Opening up iPod

French parliamentarians finished drafting a law on Friday that would open up Apple’s market-leading iTunes online music store to portable music players other than its popular iPods.

The new law, now set for a vote on Tuesday, would allow consumers to
circumvent software that protects copyrighted material — known as
digital rights management (DRM) — if it is done to convert digital
content from one format to another. Using such software is currently
illegal in much of the world.

This is expected to pass, here is the article.

My take: The French are probably still at the point where the songs aren’t making money but rather serve as loss leaders for the hardware.  A legally forced unbundling could induce Apple to leave the market, if only to send other governments a message.

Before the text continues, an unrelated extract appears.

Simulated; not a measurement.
{"formula": "TiO2", "space_group": "P4_2/mnm", "property": "relaxed structure and ground state", "method": {"name": "vdW-DF-cx", "program": "VASP 6.6.1", "in_general": "The crystal is relaxed with density functional theory in VASP, a plane-wave PAW code, using vdW-DF-cx, a nonlocal van der Waals functional, with spin. DFT starts from a learned potential's guess (PET-MAD or PET-OMat) where that lies near the starting structure, and from the starting structure too where the guess goes far. A few collinear magnetic orders are tried wherever a moment survives, and the relaxation keeps the starting symmetry unless such an order lowers it. All this is at 0 K, for perfectly ordered crystals, without zero-point energy, spin–orbit coupling or a Hubbard U. VASP gives the energies, forces and stresses, and our own optimiser moves the atoms and the cell, with the stress corrected for the finite cutoff."}, "structure": {"cell": {"a": 4.598, "c": 2.948}, "sites": [["Ti", "2a", 0, 0, 0], ["O", "4f", 0.3042, 0.3042, 0]], "relaxed_in": "vdW-DF-cx", "starting_structure": "a measured one from the Crystallography Open Database", "before_relaxation": {"space_group": "P4_2/mnm", "cell": {"a": 4.592, "c": 2.957}, "sites": [["Ti", "2a", 0, 0, 0], ["O", "4f", 0.305, 0.305, 0]]}}, "values": {"volume_Å3_per_atom": 10.39, "density_g_per_cm3": 4.26, "formation_energy_eV_per_atom": -3.168, "band_gap_eV": 1.86, "least_direct_gap_eV": 1.86, "magnetic_order": "none"}, "measured": ["Measured at 300 K: a = 4.592 Å and c = 2.957 Å (Swope et al., American Mineralogist 80, 448, 1995; COD 9001681). The relaxed volume is the same. In the measured cell, the relaxed fractional coordinates put every atom within 0.01 Å of its measured place."], "notes_on_the_results": {"notes": ["Relaxed TiO₂: space group P4_2/mnm, 6 atoms in the primitive cell, 10.39 Å³ per atom, 4.26 g/cm³", "Neighbours: Ti has 6 O (4 at 1.95 and 2 at 1.98 Å) [TiO₆ octahedron, angles 82 to 98°]. O has 3 Ti (2 at 1.95 and 1 at 1.98 Å). The shortest Ti–Ti distance is 2.95 Å.", "Formation energy: −3.168 eV per atom, from ω-Ti (space group P6/mmm; vdW-DF-cx puts this form 14 meV per atom lower than hcp Ti) and O₂ molecules.", "Magnetism: no moments survive from a start with parallel spins.", "Band gap (vdW-DF-cx): 1.86 eV, direct, at Γ."]}, "run_times": {"this_calculation": ["VASP, vdW-DF-cx single point, 2 runs (6 atoms): 40 s (72 k-points, spin-polarised, light settings) and 50 s (300 k-points) on 16 vCPUs (AMD EPYC).", "The learned potential PET-OMat, finite-difference Hessian to precondition DFT's relaxation (6 atoms): 9 s on 4 vCPUs (AMD EPYC).", "VASP, vdW-DF-cx relaxation (6 atoms, 72 k-points, 3 steps): 44 s on 16 vCPUs (Intel Xeon).", "VASP, vdW-DF-cx single point with band energies (6 atoms, 144 k-points, bands at 119 k-points): 38 s on 16 vCPUs (AMD EPYC).", "Together these used 46 vCPU-minutes."]}}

More generally, song prices are relatively low early on to induce people to lock into the technology.  If you forbid lock-in, early period song prices and indeed hardware prices will be higher than otherwise (think of market exit as the limiting case).  But will forced unbundling make prices lower in the long run, due to the growing competitiveness of the market?  My guess is no.  Something better than iPod will come along within five or ten years, so the relevant form of future lower prices is "higher quality."  Allowing monopoly profits, rather than confiscating them, is the way to get there more quickly and more decisively.  By enforcing interchangeability at such an early stage in the process, the French will more likely get a lame rather than a cool version of a universal access platform.  How’s that for lock-in?